Basic Photography Tips
Digital close-ups – by Basic Photography Tips
In the past, true close-up photography required specialist equipment and fiddly
accessories. However, this situation has entirely changed thanks to the introduction
of digital cameras. These cameras work at close-up subject distances as if they
were designed for the job.
Short focal length
Digital’s ability to handle close-ups is due to two related factors. First, because
the sensor chips are small, lenses for digital cameras need have only short focal
lengths.
Second, short focal length lenses require little focusing
movement in order to bring near subject into focus. Another factor, applicable to
digital cameras with zoom lenses, is that it is relatively easy to design lenses
capable of close focusing by moving the internal groups of lens elements.

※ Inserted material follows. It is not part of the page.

{"formula": "RbTl2SmBr6", "sg": "R3", "xc": "r2SCAN+rVV10", "electron effective mass [electron masses]": 2.10}
{"formula": "Ca₂NiPd₃As₄", "sg": "P4̄m2, No. 115", "xc": "r2SCAN", "formation energy [eV per atom]": -0.73}
{"formula": "Sc₄MgAgGa₂", "sg": "R3̄m, No. 166", "xc": "r2SCAN", "interband ε2 (3 eV)": 11, "interband ε2 (5 eV)": 8.1}
{"formula": "BaSc₂O₄", "sg": "Pnma, No. 62", "xc": "r2SCAN", "electrons per atom (filled shells, Ba 5p)": 5.9, "band centre from the valence band top (filled shells, Ba 5p) [eV]": -10.46, "electrons per atom (filled shells, Sc 3d)": 1.2, "band centre from the valence band top (filled shells, Sc 3d) [eV]": -2.12, "electrons per atom (filled shells, O 2p)": 5.1, "band centre from the valence band top (filled shells, O 2p) [eV]": -1.63}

In addition to lens design, there is another feature common to digital cameras that
also help: the LCD screen. This provides you with a reliable way of framing close-ups
with a high degree of accuracy, all without the complex viewing system that allows
traditional SLR’s to perform so well.
There will be occasions when you need to keep a good distance between yourself and
the subject a nervous dragonfly, perhaps, or a bee-hive. In such cases, first set
the longest focal length on your zoom lens before focusing close up. In these situations,
an SLR-type digital camera (one that accepts interchangeable lenses) is ideal, due
to the inherent magnification given by the small sensor chip working in conjunction
with lenses designed for normal film formats.
Digital depth of field
On the one hand, the closer you approach your subject the more rapidly depth of
field diminishes, at any given lens aperture. On the other, depth of field increases
rapidly as focal length decreases. So the question is whether the increase in depth
of field with the short focal lengths typical of digital cameras helps make close-up
photography easier than with film-based equipment? The calculations are not straightforward,
partly because in order for the shorter focal length lens to produce a given magnification,
it must approach closer to the subject than a longer lens, which works against the
increase in depth of field.
Setting the aperture
Another confusing factor is that digital cameras, with their regular array of relatively
large pixels, cannot be treated in the same way as film-based cameras, whose images
are based on a random collection of tiny grains of light-sensitive silver. With
many digital cameras, you do not have the option of setting apertures at all, and,
even when you do, the minimum aperture may be relatively large — say, f/8. Nonetheless,
taking all these factors into account, depth of field often appears greater with
digital photographic equipment than with conventional cameras.